Duke vs North Carolina

When I think of the term ‘die hard’, I don’t picture Bruce Willis in a bloodied vest, I picture myself as an undergraduate at Duke University in 1990, camping out for basketball games.

I was such a huge fan of Duke’s basketball team that I would queue overnight to get into a big game; although I had serious competition whenever the University Of North Carolina visited [pictured above in March 2011]. That’s the hottest ticket there is.

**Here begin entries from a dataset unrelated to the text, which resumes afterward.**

Surrogate-model predictions

crystal	space group	system	theory	remark	result
silicon	-	nearest-neighbour pair of an interstitial Cl atom and a single Pt atom replacing Si	ML-HSE06	shallow levels aren't counted	ε(0/-1) referenced to the valence band edge 0.93 eV
α-Al2O3	-	Mg_Al-W_Al complex	estimated HSE06	shallow levels aren't counted	transition level for +1/0 relative to the VBM 3.86 eV
CaF2	Fm-3m	Ag on Ca's site next to Hf on Ca's site	ML-estimated HSE06	shallow levels aren't counted	transition level above valence band (-1/-2) 9.16 eV
crystalline InGaZnO4, with Ga and Zn ordered in rows	-	nearest-neighbor pair of Mg replacing an In atom and F in place of one O atom	ML-HSE06	shallow levels aren't counted	+1/0 thermodynamic level (from VBM) 0.08 eV
zinc-blende CdTe	F-43m	nearest-neighbor pair of nitrogen substituting for tellurium and substitutional carbon on the tellurium sublattice	ML-HSE06	shallow levels aren't counted	transition level above valence band (+1/-1) 0.41 eV
monoclinic HfO2	P21/c	Ta occupying one Hf site in the first coordination shell of B on the Hf sublattice	ML-HSE06	shallow levels aren't counted	transition level above valence band (+1/0) 0.76 eV
rutile (TiO2)	-	nearest-neighbor pair of a C interstitial and Be replacing a Ti atom	surrogate HSE06	shallow levels aren't counted	location of ε(-2/-3) above the valence band edge 3.28 eV
hafnon, HfSiO4	-	interstitial Mn atom and Fe occupying one Hf site side by side	estimated HSE06	shallow levels aren't counted	transition level for -2/-3 relative to the VBM 6.65 eV
wurtzite AlN	-	nearest-neighbour pair of the Mn_Al substitutional defect and Cd substituting for Al	ML-HSE06	shallow levels aren't counted	0/-1 level relative to the VBM 1.84 eV
cuprite (Cu2O)	-	C on O's site next to P on Cu's site	estimated HSE06	shallow levels aren't counted	position of the +2/+1 level above the VBM 0.07 eV
4H-SiC	-	F substituting for Si next to Sc on the Si site	ML-estimated HSE06	shallow levels aren't counted	position of the -1/-2 level above the VBM 2.56 eV
α-quartz SiO2	P3221	interstitial Na adjacent to Cu at an interstitial site	ML-HSE06	shallow levels aren't counted	+3/+2 level, VBM-referenced 0.91 eV
rhombohedral LaAlO3	R-3c	one Li atom in place of a host La atom immediately neighbouring As on the Al sublattice	ML-estimated HSE06	shallow levels aren't counted	-2/-4 charge-state transition energy above the VBM 5.04 eV
monoclinic ZrO2	P21/c	interstitial Ni beside Y substituting for Zr	estimated HSE06	shallow levels aren't counted	E(0/-1) − E_VBM 3.41 eV
β-Ga2O3	C2/m	Ti_Ga-Ni_i pair	surrogate HSE06	shallow levels aren't counted	+2/+1 level, VBM-referenced 2.74 eV
B1 MgO	-	nearest-neighbour pair of the V_O defect and one F atom in place of a host O atom	ML-HSE06	shallow levels aren't counted	transition level for +1/0 relative to the VBM 6.43 eV
zinc-blende GaAs	F-43m	complex of a single Al atom replacing Ga and the Fe interstitial at nearest-neighbour separation	surrogate HSE06	shallow levels aren't counted	+1/0 level relative to the VBM 0.74 eV
rutile GeO2	-	Al on Ge's site next to K on Ge's site	ML-predicted HSE06	shallow levels aren't counted	transition level for -1/-2 relative to the VBM 1.34 eV
zinc-blende ZnSe	F-43m	single N interstitial paired with substitutional Cu on the Zn site at nearest-neighbour distance	ML-predicted HSE06	shallow levels aren't counted	+1/0 ionization level above the VBM 0.45 eV
zinc-blende AlAs	-	Ca_Al-O_i complex	ML-HSE06	shallow levels aren't counted	ε(0/-1) − E_V 0.39 eV
diamond	-	As atom occupying a C site next to Zr at a C site	ML-estimated HSE06	shallow levels aren't counted	ε(+2/+1) referenced to the valence band edge 0.67 eV
wurtzite GaN	P63mc	interstitial N beside a N atom occupying a Ga site	ML-HSE06	shallow levels aren't counted	(0/-1) level measured from the valence band maximum 2.43 eV
2H-MoS2	-	Be on Mo's site next to Ta on Mo's site	ML-HSE06	shallow levels aren't counted	-1/-2 thermodynamic level (from VBM) 0.76 eV
c-In2O3	-	B at a site normally held by In with Sr substituting for In as its nearest neighbour	ML-predicted HSE06	shallow levels aren't counted	0/-1 level relative to the VBM 1.2 eV
tetragonal SrTiO3	I4/mcm	Sb replacing a Ti atom beside substitutional Ag on the Ti sublattice	estimated HSE06	shallow levels aren't counted	position of the +2/+1 level above the VBM 0.39 eV
Ge-I	-	complex of substitutional Sn and interstitial vanadium	ML-predicted HSE06	shallow levels aren't counted	transition level above valence band (+2/+1) 0.25 eV
wurtzite BeO	P63mc	Cu on Be's site next to interstitial Cr	ML-estimated HSE06	shallow levels aren't counted	+2/+1 ionization level above the VBM 2.68 eV
sinoite (Si2N2O)	-	Te_O-H_i pair	ML-HSE06	shallow levels aren't counted	transition level above valence band (+2/+1) 0.19 eV
zinc-blende GaSb	-	sulfur replacing an antimony atom next to a Sc_Ga substitution	ML-predicted HSE06	shallow levels aren't counted	energy of the +1/-1 transition above the valence band top 0.68 eV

Inside the stadium, there’s a lower bowl filled with undergrads, all smart and obnoxious, which makes for a raucous and rowdy atmosphere. No teams like to visit us — we don’t chant normal insults, we chant sarcastically. During one match against UNC, our opponents brought on a substitute named King Rice, who’d later became a big star but wasn’t at this point. As he was about to enter the play, I stood up and mockingly sang, “Oh. No. Not. Rice,” repeatedly, and 8,000 people joined in. I’m proud to lay claim to that chant, except it backfired the following year when he scored countless points against us, and they beat us.

Another thing we did was to wait for a UNC player to get the ball and then whisper until the whole stadium went quiet — then, as soon as the ball was released from his fingertips, we’d erupt into an extremely loud scream. Being that obnoxious and funny was beautiful, and in many ways it actually inspired my comedy career.

The two universities are located a mere eight miles apart in North Carolina, a region caked in basketball culture, so it was always going to be a grudge match. It also didn’t help that UNC had a long-held tradition of basketball success, whereas Duke had always struggled for silverware until Mike Krzyzewski took over as coach in 1980 and made us the best team in the country. He is still in charge today, and is affectionately known as ‘Coach K’.

I’ve got to get something off my chest. As a kid, I’d ask my dad to line my walls with UNC wallpaper, so never in my wildest dreams did I think that I’d become a fan of Duke when I attended the college at 18. I used to feel guilty — I don’t any more.

In fact, the older I get, the more I appreciate the respect between the two teams, and less the animosity. People worldwide enjoy the theatre of sport because they want to root for the good guys and boo the bad guys, but if you become so consumed by another team that you look forward to the games, that’s not hate, that’s affection.